The offices of "Charlie Hebdo", a magazine that had previously sparked controversy by publishing cartoons satirizing religious figures (including the Muslim prophet Muhammad), came under attack shortly before noon Paris time.
At least two masked gunmen apparently armed with AK-47 or similar weapons opened fire inside the offices and killed several journalists, the receptionist and a visiting economist. Nearly a dozen others were wounded. A policeman assigned to guard the building was also shot and killed in what appears to be a planned and coordinated attack. The gunmen were heard to shout "Allahu Akbar" ("God is great") during the assault.
They sped from the scene in a black Cirtroen vehicle, and encountered at least two police patrols where they exchanged gunfire. After colliding with another vehicle, they abandoned their car and fled near Porte de Pantin. Their whereabouts are unknown as of 2:30 pm EST.
This event differs from recent "lone-wolf" or spontaneous attacks in several ways. It was an assassination to be sure, but one that played out in a very public way. In the age of camera phones and constant CCTV surveillance, they knew their images would be broadcast for all to see.
It is quite likely that the assailants received military-style training either overseas in places like Iraq/Syria/Afghanistan, or by trainers with that kind of experience. They were also well-equipped with weapons and ammunition, and their selection of targets and the taking out of the policeman indicate the building had been under surveillance. They also had an escape plan and took pains to leave little evidence. This type of operation also requires adequate funding.
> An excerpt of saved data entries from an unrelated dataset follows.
DFT-PBEsol gives CuAu-ordered InGaSb2 (+1.6% uniaxial strain along [100]) an atomic volume of 32 Å3/atom. DFT (LDA) gives B4N3P in R-3m (+4.5% shear strain between [1-100] and [11-20]) (remark: doubtful) a mh* (harmonic average over directions) of 1.028 m0. PET-MAD-S 1.6 (machine-learned potential) gives HfTeF2 in P4/mmm (+2% biaxial strain in the (001) plane) a lowest optical phonon frequency at Γ (imaginary shown as negative) of 39.17 cm⁻¹. PBE+D3(BJ) gives As2S3 in P-1 a mh* (harmonic average over directions) of 1.196 m0. DFT-PBE predicts that LiHTa2O6 in R3 (at 5 GPa) has a ΔV/V of -2.846 %. GFN1-xTB (tight binding) gives Si2CGe in R3m (-1.5% uniaxial strain along [0001]) an atomic volume of 16 Å3/atom. DFT (r2SCAN) gives NaLaHfSnO6 in I-4 (+0.8% uniaxial strain along [110]) a theoretical min. direct gap of 4.782 eV. RPBE predicts that C14 TiFe2 (remark: doubtful) has a magnetic moment per atom of 1.0 Bohr magnetons per atom. When unstrained LaCrO3 (Pnma) is measured, the ordered moment is 2.8 μB (for Cr, give or take 0.2). DFT-PBEsol gives rhombohedral LaCrO3 (-0.75% uniaxial strain along [0001]) a largest atomic spin magnetic moment of 2.527 μ_B, an E(ε) − E(0) of 0.511 meV atom⁻¹ and an applied uniaxial stress (σ > 0 for tension) of -1.738 GPa. DFT (r2SCAN) predicts that Ga2AsSb in P3m1 has a formation energy of -0.3 eV per atom. Measurements on Ga2O3 (R-3c) find a = 4.982, c = 13.433 Å (powder) and a density of 6.4 g/cm³ (α). DFT-PBE predicts that alpha-Ga2O3 in R-3c has a lattice parameter a of 5.066 Å, a c-axis lattice parameter of 13.64 Å, a volumetric mass density of 6.159 g/cm3 and a ⟨dNN⟩ of 1.955 Å. Measurements on MnAs (P63/mmc) find a formation enthalpy of -59 kJ/mol (single crystal, 298.15 K). DFT-PBEsol gives MnAs in P63/mmc (started as wurtzite) (remark: not the ground state) a formation energy of 0.1 eV per atom. SCAN predicts that HfTaN2 in P-6m2 has a mean density of states in a window of roughly ±0.2 eV centred on EF of 0.305 states/eV per atom and an average vF of 5.144 10⁵ m/s. PET-MAD-S 1.6 (machine-learned potential) predicts that ZnCu2 in I4/mmm (+2% biaxial strain in the (001) plane) has an E(ε) − E(0) of 2.001 meV atom⁻¹ and an average in-plane stress (σxx + σyy)/2 (tensile > 0) of 1.497 GPa. BLYP gives LiAg2Al in P4/mmm (+1% biaxial strain in the (001) plane) (remark: without LO-TO splitting) a maximum zone-center phonon frequency (no LO-TO splitting) of 307 cm⁻¹. DFT-PBEsol predicts that Mn2Fe3 in Fmmm (+2.4% uniaxial strain along [010], other dimensions held) has a ⟨dNN⟩ of 2.400 Å, a shortest bond length from Mn to its first coordination sphere of 2.359 Å and a distance from Mn to its farthest first-shell neighbor of 2.438 Å. DFT (r2SCAN) gives Nb2Cd3Sb4 in P-43m a volumetric mass density of 6.378 g/cm3, a ⟨dNN⟩ of 2.748 Å, a lattice parameter a of 6.407 Å and an average distance from the Sb site to its 5 nearest neighbors of 2.791 Å. DFT-PBEsol gives PbSnSSe in R3m a G_VRH of 32.17 GPa, an isotropic Young's modulus in the Voigt–Reuss–Hill (VRH) scheme of 81.32 GPa, a single-crystal elastic constant C11 of 97.87 GPa, a single-crystal elastic constant C12 of 29.52 GPa, a single-crystal elastic constant C13 of 44.76 GPa and a single-crystal elastic constant C33 of 82.83 GPa. PBE0@PBE predicts that Mo2S3Se in P3m1 has a theoretical min. direct gap of 2.474 eV. DFT (LDA) gives Na5LiTe6 in P-62m (remark: doubtful: it includes the strain energy of another functional's geometry) a formation energy of -0.7 eV per atom. PET-MAD-S 1.6 (machine-learned potential) predicts that InGaPSb in Pmm2 (+0.8% biaxial strain in the (010) plane) has an E(ε) − E(0) of 1.184 meV atom⁻¹ and an average in-plane stress (σxx + σyy)/2 (tensile > 0) of 0.865 GPa. DFT-PBEsol predicts that fluorite-type CoSi2 in Fm-3m (-3% uniaxial strain along [111]) has a mean density of states in a window of roughly ±0.2 eV centred on EF of 0.337 states/eV per atom, an average vF of 7.436 10⁵ m/s and an applied uniaxial stress (σ > 0 for tension) of -8.165 GPa. In experiments on LuTaO4 (P2/c) at ambient pressure, the volume is 11.92 Å³/atom (diffraction). DFT (LDA) gives LuTaO4 in P-4m2 (at 3 GPa) an atomic volume of 11 Å3/atom. Tersoff (force field) predicts that Ge5Si in P-3m1 (-2% biaxial strain in the (0001) plane) has an E(ε) − E(0) of 10.90 meV atom⁻¹ and an average in-plane stress (σxx + σyy)/2 (tensile > 0) of -4.054 GPa.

Calculated properties

crystal & space group & case & method & remark & result \\
\hline
RhAl2 & P4/mmm & - & MACE-MPA-0 (machine-learned potential) & - & lowest Γ-point phonon frequency excluding acoustic modes (imaginary reported as negative) 146.9 1/cm \\
MgBi$_{2}$TiO$_{6}$ & R$\bar{3}$ & - & PBEsol & - & lowest Γ-point phonon frequency excluding acoustic modes (imaginary reported as negative) 54.27 1/cm \\
LaVTaO$_{6}$ & P312 & - & PET-OMat-S (machine-learned potential) & - & lowest Γ-point phonon frequency excluding acoustic modes (imaginary reported as negative) -184.2 1/cm \\
RbNaNiF$_{4}$ & I4mm & - & SevenNet-0 (machine-learned potential) & - & lowest Γ-point phonon frequency excluding acoustic modes (imaginary reported as negative) -46.74 1/cm \\
Ga$_{5}$PAs$_{4}$ & I$\bar{4}$ & - & MACE-MPA-0 (machine-learned potential) & - & lowest Γ-point phonon frequency excluding acoustic modes (imaginary reported as negative) 88.11 1/cm \\
CdZnO$_{2}$ & P3m1 & (0001) in-plane biaxial strain of -2.4% & PBE & - & lowest Γ-point phonon frequency excluding acoustic modes (imaginary reported as negative) 63.78 1/cm \\
Bi$_{4}$OSe$_{4}$Te & Cm & - & MACE-MPA-0+D3(BJ) (machine-learned potential) & - & lowest Γ-point phonon frequency excluding acoustic modes (imaginary reported as negative) 27.40 1/cm \\
PtCu$_{5}$ & P$\bar{3}$m1 & - & MACE-MPA-0 (machine-learned potential) & - & lowest Γ-point phonon frequency excluding acoustic modes (imaginary reported as negative) 47.46 1/cm \\
TaVC$_{2}$ & P4/mmm & - & PBEsol & - & lowest Γ-point phonon frequency excluding acoustic modes (imaginary reported as negative) 205.7 1/cm \\
SrB$_{6}$ & Pm$\bar{3}$m & in the unit cell of LaB$_{6}$ & PBEsol & - & lowest Γ-point phonon frequency excluding acoustic modes (imaginary reported as negative) 173.8 1/cm \\
Na2SrSiS4 & I-42m & - & PET-MAD-S 1.6 (machine-learned potential) & - & lowest Γ-point phonon frequency excluding acoustic modes (imaginary reported as negative) 59.26 1/cm \\
MnFe$_{4}$Ni$_{11}$ & Cm & - & MEAM (force field) & - & lowest Γ-point phonon frequency excluding acoustic modes (imaginary reported as negative) 74.86 1/cm \\
Ca$_{2}$TiMnO$_{6}$ & P4/mmm & - & PET-OMat-S (machine-learned potential) & not the ground state & lowest Γ-point phonon frequency excluding acoustic modes (imaginary reported as negative) -91.81 1/cm \\
cubic GaAs & - & (001) in-plane biaxial strain of -1% & SevenNet-0 (machine-learned potential) & - & lowest Γ-point phonon frequency excluding acoustic modes (imaginary reported as negative) 218.7 1/cm \\
Hg$_{2}$ZnS$_{2}$Se & I$\bar{4}$m2 & - & PET-OMAD-S (machine-learned potential) & - & lowest Γ-point phonon frequency excluding acoustic modes (imaginary reported as negative) 18.01 1/cm \\
MoWS$_{6}$ & P4mm & - & PET-OMAD-S (machine-learned potential) & doubtful: it relaxed to a cell whose proportions differ from the given one's by over 8% & lowest Γ-point phonon frequency excluding acoustic modes (imaginary reported as negative) -92.07 1/cm \\
La4Hf3O12 & R-3 & - & MACE-MPA-0 (machine-learned potential) & - & lowest Γ-point phonon frequency excluding acoustic modes (imaginary reported as negative) 63.94 1/cm \\
KBMo2O8 & P-3m1 & at 1.5 GPa & PBEsol & - & lowest Γ-point phonon frequency excluding acoustic modes (imaginary reported as negative) -338.0 1/cm; average high-frequency dielectric constant 3.818; zero-frequency electronic refractive index (directional average) 1.954; double refraction (n$_{e}$ − n$_{o}$) -0.102 \\
AlB2-type HfB$_{2}$ & P6/mmm & -0.8% uniaxial deformation along [0001] & MACE-MPA-0 (machine-learned potential) & - & lowest Γ-point phonon frequency excluding acoustic modes (imaginary reported as negative) 370.3 1/cm \\
CuPt-ordered Ga$_{2}$PAs & - & (0001) in-plane biaxial strain of +0.75% & PBE & - & lowest Γ-point phonon frequency excluding acoustic modes (imaginary reported as negative) 69.54 1/cm \\
Ca$_{2}$Pb$_{3}$Ge$_{3}$ & P$\bar{4}$m2 & - & PET-MAD-S 1.6 (machine-learned potential) & - & lowest Γ-point phonon frequency excluding acoustic modes (imaginary reported as negative) -73.46 1/cm \\
Al$_{2}$NP & P$\bar{3}$m1 & - & PET-OMat-S (machine-learned potential) & - & lowest Γ-point phonon frequency excluding acoustic modes (imaginary reported as negative) 99.87 1/cm \\
Rb$_{2}$AuCuO$_{2}$ & C2/m & - & SevenNet-0 (machine-learned potential) & - & lowest Γ-point phonon frequency excluding acoustic modes (imaginary reported as negative) 42.87 1/cm \\
Hg$_{2}$SeTe & P$\bar{4}$m2 & uniaxially strained by -4.5% along [001], zero transverse strain & MACE-MPA-0 (machine-learned potential) & - & lowest Γ-point phonon frequency excluding acoustic modes (imaginary reported as negative) 16.86 1/cm \\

DFT results

The O_i defect in CaTa2O(P4O13)(P2O7) (C2/m) was studied in r²SCAN with HSE06 band edges, where its (+/0) defect level above the top of the valence band equals 1.78 eV, its (+/0) defect level below the bottom of the conduction band equals 3.04 eV, its (0/2−) defect level above the top of the valence band equals 2.87 eV and its (0/2−) defect level below the bottom of the conduction band equals 1.95 eV.
Within HSE06, the V_S defect in CuMg2InS4 (I-42m) is found to have a (2+/0) defect level above the top of the valence band of 0.70 eV, a (2+/0) defect level below the bottom of the conduction band of 1.70 eV, a (0/2−) defect level above the top of the valence band of 2.39 eV and a (0/2−) defect level below the bottom of the conduction band of 0.01 eV.
The Be_Al defect in aluminum sulfide (Al2S3) (I4_1/amd) (site 8e at 0 0.25 0.2) was studied in r²SCAN with HSE06 band edges (remark: further charges may be stable), where its (0/−) defect level above the top of the valence band equals 0.55 eV and its (0/−) defect level below the bottom of the conduction band equals 2.04 eV.
Within PBE0, the Ca_Zr-Si_Zr complex in monoclinic zirconia (remark: the host may rearrange around Ca_Zr–Si_Zr(0)) is found to have a (0/2−) defect level above the top of the valence band of 1.94 eV.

{"compound": "triclinic C16H16N2O2S", "space_group": "P-1, #2", "method": "r2SCAN+rVV10", "occupation n_2p per N atom": 3.6, "occupied N 2p band centre relative to the VBM [eV]": -6.38, "occupation n_3p per S atom": 4.4, "occupied S 3p band centre relative to the VBM [eV]": -1.35}
{"compound": "Sc4NIBr4", "space_group": "C2/m", "method": "r2SCAN+rVV10", "occupation n_3d per Sc atom": 1.8, "scandium 3d band centre (filled states only, Fermi level at zero) [eV]": -2.82, "occupation n_2p per N atom": 4.2, "nitrogen 2p band centre (filled states only, Fermi level at zero) [eV]": -4.77, "occupation n_5p per I atom": 5.4, "iodine 5p band centre (filled states only, Fermi level at zero) [eV]": -4.44}
{"compound": "trigonal Zr3C2", "space_group": "P-3m1, #164", "method": "r²SCAN", "occupation n_4d per Zr atom": 2.8, "occupation n_2p per C atom": 3.3, "carbon 2p band centre (filled states only, Fermi level at zero) [eV]": -3.25}
{"compound": "orthorhombic TlBaVO4", "space_group": "Pnma, #62", "method": "r²SCAN", "occupation n_6s per Tl atom": 1.9, "occupied Tl 6s band centre relative to the VBM [eV]": -2.81, "occupation n_6p per Tl atom": 0.6, "occupied Tl 6p band centre relative to the VBM [eV]": -2.30, "occupation n_5p per Ba atom": 5.9, "occupied Ba 5p band centre relative to the VBM [eV]": -10.22}
{"compound": "CaIrSn3", "space_group": "I4mm", "method": "r²SCAN", "occupation n_5d per Ir atom": 8.3, "iridium 5d band centre (filled states only, Fermi level at zero) [eV]": -2.75, "occupation n_5s per Sn atom": 1.5, "tin 5s band centre (filled states only, Fermi level at zero) [eV]": -7.37, "occupation n_5p per Sn atom": 2.8, "tin 5p band centre (filled states only, Fermi level at zero) [eV]": -3.14}
{"compound": "triclinic C18H14F4N2O2", "space_group": "P-1, #2", "method": "r2SCAN+rVV10", "occupation n_2p per C atom": 2.6, "occupied C 2p band centre relative to the VBM [eV]": -5.73, "occupation n_1s per H atom": 0.7, "occupied H 1s band centre relative to the VBM [eV]": -6.44, "occupation n_2p per O atom": 4.7, "occupied O 2p band centre relative to the VBM [eV]": -5.04}
{"compound": "Sc2Nb4In3C3", "space_group": "C2/c", "method": "r²SCAN", "occupation n_3d per Sc atom": 1.8, "scandium 3d band centre (filled states only, Fermi level at zero) [eV]": -2.42, "occupation n_4d per Nb atom": 4.1, "niobium 4d band centre (filled states only, Fermi level at zero) [eV]": -3.02, "occupation n_5s per In atom": 1.1, "indium 5s band centre (filled states only, Fermi level at zero) [eV]": -5.65}
{"compound": "tetragonal YBi2", "space_group": "I4/mcm, #140", "method": "r2SCAN+rVV10", "occupation n_4d per Y atom": 2.0, "occupation n_6s per Bi atom": 1.7, "bismuth 6s band centre (filled states only, Fermi level at zero) [eV]": -10.68, "occupation n_6p per Bi atom": 3.4, "bismuth 6p band centre (filled states only, Fermi level at zero) [eV]": -2.33}
{"compound": "orthorhombic YbYS3", "space_group": "Cmcm, #63", "method": "r²SCAN", "occupation n_5d per Yb atom": 2.0, "occupation n_4f per Yb atom": 13.3, "occupied Yb 4f band centre relative to the VBM [eV]": -1.48, "occupation n_4d per Y atom": 1.7, "occupation n_3p per S atom": 4.7, "occupied S 3p band centre relative to the VBM [eV]": -2.02}
{"compound": "monoclinic KZnUN3", "space_group": "P21/m, #11", "method": "r²SCAN", "occupation n_5f per U atom": 2.6, "occupied U 5f band centre relative to the VBM [eV]": -1.59, "occupation n_2p per N atom": 4.0, "occupied N 2p band centre relative to the VBM [eV]": -2.19}
{"compound": "monoclinic Hg3SnTe2F6", "space_group": "C2/m, #12", "method": "r2SCAN+rVV10", "occupation n_5d per Hg atom": 9.9, "occupied Hg 5d band centre relative to the VBM [eV]": -5.40, "occupation n_5s per Sn atom": 0.5, "occupied Sn 5s band centre relative to the VBM [eV]": -6.83, "occupation n_5p per Sn atom": 0.7, "occupied Sn 5p band centre relative to the VBM [eV]": -4.31}
{"compound": "rhombohedral KBe2(BO3)F2", "space_group": "R-3c, #167", "method": "r²SCAN", "occupation n_3p per K atom": 6.0, "occupied K 3p band centre relative to the VBM [eV]": -9.97, "occupation n_2p per B atom": 1.1, "occupied B 2p band centre relative to the VBM [eV]": -4.02, "occupation n_2p per O atom": 5.0, "occupied O 2p band centre relative to the VBM [eV]": -2.64}
{"compound": "tetragonal YPd6Zn", "space_group": "P4/mmm, #123", "method": "r²SCAN", "occupation n_4d per Y atom": 2.0, "yttrium 4d band centre (filled states only, Fermi level at zero) [eV]": -2.70, "occupation n_4d per Pd atom": 9.4, "palladium 4d band centre (filled states only, Fermi level at zero) [eV]": -2.51, "occupation n_3d per Zn atom": 10, "zinc 3d band centre (filled states only, Fermi level at zero) [eV]": -6.84}
{"compound": "cubic Hf4Ni7Ge6", "space_group": "Im-3m, #229", "method": "r²SCAN", "occupation n_4p per Ge atom": 3.1, "germanium 4p band centre (filled states only, Fermi level at zero) [eV]": -4.11}
{"compound": "monoclinic Ta3Te4Se2", "space_group": "C2/m, #12", "method": "r2SCAN+rVV10", "occupation n_5d per Ta atom": 4.1, "tantalum 5d band centre (filled states only, Fermi level at zero) [eV]": -2.81, "occupation n_5s per Te atom": 1.8, "tellurium 5s band centre (filled states only, Fermi level at zero) [eV]": -11.43, "occupation n_5p per Te atom": 4.2, "tellurium 5p band centre (filled states only, Fermi level at zero) [eV]": -3.10}
{"compound": "monoclinic BiCrS2", "space_group": "P21/m, #11", "method": "r2SCAN+rVV10", "occupation n_6s per Bi atom": 1.9, "bismuth 6s band centre (filled states only, Fermi level at zero) [eV]": -10.96, "occupation n_6p per Bi atom": 2.7, "bismuth 6p band centre (filled states only, Fermi level at zero) [eV]": -3.27, "occupation n_3d per Cr atom": 4.7, "chromium 3d band centre (filled states only, Fermi level at zero) [eV]": -2.84}
{"compound": "cubic Ca12MgZn6", "space_group": "Im-3, #204", "method": "r²SCAN", "occupation n_3d per Zn atom": 10, "zinc 3d band centre (filled states only, Fermi level at zero) [eV]": -7.38}
{"compound": "orthorhombic Pt6Zn5Ga", "space_group": "Immm, #71", "method": "r²SCAN", "occupation n_5d per Pt atom": 9.2, "platinum 5d band centre (filled states only, Fermi level at zero) [eV]": -3.62, "occupation n_3d per Zn atom": 10, "zinc 3d band centre (filled states only, Fermi level at zero) [eV]": -7.58, "occupation n_4s per Ga atom": 1.3, "gallium 4s band centre (filled states only, Fermi level at zero) [eV]": -7.84}
{"compound": "monoclinic La6Se5S", "space_group": "C2/m, #12", "method": "r2SCAN+rVV10", "occupation n_5d per La atom": 2.1, "occupation n_4f per La atom": 0.2, "lanthanum 4f band centre (filled states only, Fermi level at zero) [eV]": -2.30, "occupation n_4p per Se atom": 4.4, "selenium 4p band centre (filled states only, Fermi level at zero) [eV]": -4.43, "occupation n_3p per S atom": 4.4}
{"compound": "monoclinic GeOF2", "space_group": "C2/m, #12", "method": "r2SCAN+rVV10", "occupation n_4s per Ge atom": 0.5, "occupied Ge 4s band centre relative to the VBM [eV]": -6.61, "occupation n_4p per Ge atom": 0.8, "occupied Ge 4p band centre relative to the VBM [eV]": -3.57, "occupation n_2p per O atom": 4.9, "occupied O 2p band centre relative to the VBM [eV]": -1.66}
{"compound": "orthorhombic EuCuScTe3", "space_group": "Cmcm, #63", "method": "r2SCAN+rVV10", "occupation n_5d per Eu atom": 1.5, "occupation n_4f per Eu atom": 6.9, "occupied Eu 4f band centre relative to the VBM [eV]": -0.20, "occupation n_3d per Cu atom": 9.8, "occupied Cu 3d band centre relative to the VBM [eV]": -3.05, "occupation n_3d per Sc atom": 1.7}
{"compound": "tetragonal MgZr2Co3", "space_group": "P4/mmm, #123", "method": "r²SCAN", "occupation n_4d per Zr atom": 3.3, "zirconium 4d band centre (filled states only, Fermi level at zero) [eV]": -2.32, "occupation n_3d per Co atom": 7.8, "cobalt 3d band centre (filled states only, Fermi level at zero) [eV]": -2.16}
{"compound": "rhombohedral Sc4CoNi2Pd", "space_group": "R-3m, #166", "method": "r²SCAN", "occupation n_3d per Sc atom": 1.9, "scandium 3d band centre (filled states only, Fermi level at zero) [eV]": -2.16, "occupation n_3d per Co atom": 7.9, "cobalt 3d band centre (filled states only, Fermi level at zero) [eV]": -2.09, "occupation n_3d per Ni atom": 8.8, "nickel 3d band centre (filled states only, Fermi level at zero) [eV]": -2.19}
{"compound": "CsP2IO8", "space_group": "C2/m", "method": "r²SCAN", "occupation n_5p per Cs atom": 6.0, "occupied Cs 5p band centre relative to the VBM [eV]": -5.76, "occupation n_3p per P atom": 1.1, "occupied P 3p band centre relative to the VBM [eV]": -5.34, "occupation n_5p per I atom": 2.1, "occupied I 5p band centre relative to the VBM [eV]": -7.83}
{"compound": "monoclinic SrCa3Pd", "space_group": "Pm, #6", "method": "r²SCAN", "occupation n_4d per Pd atom": 9.7, "palladium 4d band centre (filled states only, Fermi level at zero) [eV]": -2.94}
{"compound": "La2TiZnAs2O2", "space_group": "P-4m2", "method": "r²SCAN", "occupation n_3d per Zn atom": 10, "zinc 3d band centre (filled states only, Fermi level at zero) [eV]": -8.30, "occupation n_4s per As atom": 1.6, "arsenic 4s band centre (filled states only, Fermi level at zero) [eV]": -11.88, "occupation n_4p per As atom": 4.1, "arsenic 4p band centre (filled states only, Fermi level at zero) [eV]": -3.61}
{"compound": "rhombohedral Ce2SeCl2F2", "space_group": "R-3m, #166", "method": "r2SCAN+rVV10", "occupation n_3p per Cl atom": 5.4, "occupied Cl 3p band centre relative to the VBM [eV]": -3.71, "occupation n_2p per F atom": 5.4, "occupied F 2p band centre relative to the VBM [eV]": -6.47}
{"compound": "hexagonal Er5NiPb3", "space_group": "P63/mcm, #193", "method": "r²SCAN", "occupation n_6p per Pb atom": 3.1, "lead 6p band centre (filled states only, Fermi level at zero) [eV]": -2.29}
{"compound": "orthorhombic Sc4NiC2", "space_group": "Cmcm, #63", "method": "r²SCAN", "occupation n_3d per Sc atom": 1.8, "scandium 3d band centre (filled states only, Fermi level at zero) [eV]": -1.98, "occupation n_3d per Ni atom": 8.9, "nickel 3d band centre (filled states only, Fermi level at zero) [eV]": -1.92, "occupation n_2p per C atom": 3.5, "carbon 2p band centre (filled states only, Fermi level at zero) [eV]": -2.02}
{"compound": "hexagonal La2OSeF2", "space_group": "P63/m, #176", "method": "r²SCAN", "occupation n_4p per Se atom": 4.7, "occupied Se 4p band centre relative to the VBM [eV]": -0.90, "occupation n_2p per F atom": 5.5, "occupied F 2p band centre relative to the VBM [eV]": -5.06}
{"compound": "tetragonal La5Rh2Sn", "space_group": "I4/mcm, #140", "method": "r²SCAN", "occupation n_5s per Sn atom": 1.4, "tin 5s band centre (filled states only, Fermi level at zero) [eV]": -7.14, "occupation n_5p per Sn atom": 3.0, "tin 5p band centre (filled states only, Fermi level at zero) [eV]": -1.74}
{"compound": "monoclinic Tl2Sc2UTe6", "space_group": "C2/m, #12", "method": "r2SCAN+rVV10", "occupation n_5f per U atom": 2.9, "occupied U 5f band centre relative to the VBM [eV]": -0.65, "occupation n_5s per Te atom": 1.7, "occupied Te 5s band centre relative to the VBM [eV]": -10.66, "occupation n_5p per Te atom": 4.5, "occupied Te 5p band centre relative to the VBM [eV]": -2.18}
First-principles data

body-centered cubic Mo(110) on γ-Sr₂GeSe₄(100) was studied in r2SCAN+rVV10, where its shortest nearest-neighbor distance across the interface equals 2.48 Å and its interface dipole barrier equals 1.72 eV.
Within r2SCAN+rVV10, R-3m Bi(01-12) on Cmc21 Ag2GeS3(110) is found to have a shortest nearest-neighbor distance across the interface of 2.82 Å and an interface dipole barrier of -1.29 eV.
hexagonal CaAgAs(101̄0) on SiO₂(100) (P4₃2₁2) was studied in r2SCAN+rVV10, where its shortest nearest-neighbor distance across the interface equals 2.16 Å.
P42/mnm IrO2(110) on P4/nmm LaOF(001) was studied in r2SCAN+rVV10, where its shortest nearest-neighbor distance across the interface equals 2.02 Å and its interface dipole barrier equals 0.54 eV.
Within r2SCAN+rVV10, face-centered cubic Au(100) on tetragonal CaHI(001) is found to have a shortest nearest-neighbor distance across the interface of 3.10 Å and an interface dipole barrier of 0.89 eV.
Within r2SCAN+rVV10, orthorhombic Mo₂C(101) on hexagonal YSF(0001) is found to have a shortest nearest-neighbor distance across the interface of 2.04 Å and an interface dipole barrier of -0.60 eV.
Within r2SCAN+rVV10, B2 SmRh(110) on monoclinic GaTe(201̄) is found to have a shortest nearest-neighbor distance across the interface of 2.59 Å and an interface dipole barrier of -0.91 eV.
Within r2SCAN+rVV10, orthorhombic NiSi(111) on hexagonal MoTe₂(0001) is found to have a shortest nearest-neighbor distance across the interface of 2.40 Å and an interface dipole barrier of 0.23 eV.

While no direct link to ISIS or AQ has been made, we are clearly witnessing the evolution of new terrorism tactics - more refined than Mumbai in 2008, and a move away from the bombing attempts which have had limited success since Madrid 2004. Drive-by shootings were a common tactic among militants in Iraq over the last decade.
As these shooting attacks happen with more precision and speed, having a response plan becomes even more imperative for both potential targets and the authorities.